Acording to the piece, Republicans “have vowed to block, reshape or defeat a number of Democratic initiatives in coming months, even though Specter’s defection has left the Senate Republican caucus with just 40 members.”

But in a 99-member Senate, 40 votes are enough to keep Democrats from cutting off debate on major legislation. “Usually you need 41 votes to get anything done around here. But right now, you can do a lot with 40 votes,” said Judd Gregg

In a 99-seat Senate, 40 votes isn’t nearly enough to “get anything done.” Not at all. It is rather the bare minimum necessary to make sure nothing gets done. And it explains why so many Republican senators will routinely vote against cloture on major Democratic agenda items. It’s called a filibuster–and it isn’t typically thought of as way to “get stuff done.”You’ll seldom hear Republicans admit that this is their legislative strategy–even though it manifestly is their legislative strategy–but sometimes obvious and uncomfortable truths are hard to deny, and slip out accidentally. And it’s an important truth.

This strategy is crucial to understanding the GOP’s gambit in the Minnesota Senate race. When that issue is decided, the Senate will have 100 members, and if Franken is declared the winner (as is widely expected) the Republicans’ 40 votes will no longer be enough on their own to mount a filibuster.

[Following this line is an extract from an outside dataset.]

Computed values

InAs:Sn (F-43m, N_Sn = 6.6×10²⁰ cm⁻³, 3.7% of In sites), periodic array of neutral dopants, at the undoped r2SCAN+rVV10 lattice, no spin-orbit coupling by r2SCAN (remark: not checked against measurements) => εF − εc for rigid undoped-host bands at matched electron concentration 1.344 eV, N(EF) of the undoped host with rigid bands filled to the same electron concentration 3.5e+21 per eV per cm³
hydrogenated amorphous silicon carbide (SiC:H) with 42% H (modelled as Si40C44H60), one CO molecule, at one cell's lowest site, centred 2.43 Å from the nearest atom of the undisturbed glass, closest contact C to H 2.40 Å by rev-vdW-DF2 on r²SCAN+rVV10 geometries (remark: not checked against measurements; the glass is a bond-switching model; for the intact gas, which may also react with the glass) => binding energy of the dissolved species in the host (free gas as zero, negative if bound) -0.21 eV
cubic Al3Sc (Pm-3m, #221), aluminum-on-scandium antisite by r2SCAN => point-defect relaxation volume from a 216-site supercell calculation -0.8 Å^3, distance from the point-defect atom to the closest aluminum atom 2.84 angstrom, Bader charge of the Al defect atom 0.20 e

For his part–in the weeks since he decided not to join the Democratic administration and chose instead to lead Republican opposition to the President’s budget–Gregg has become one of the filibuster’s strongest proponents.

He compared efforts to circumvent the filibuster to mob tactics, despite the fact that he used those same tactics when Republicans were trying to advance the Bush agenda. It’s a sort of…flexible philosophy. One has to imagine, though, that if he’d gone through the nomination process to become Commerce Secretary, and 40 senators had filibustered his confirmation, he’d have had a suspiciously different take on minority obstruction.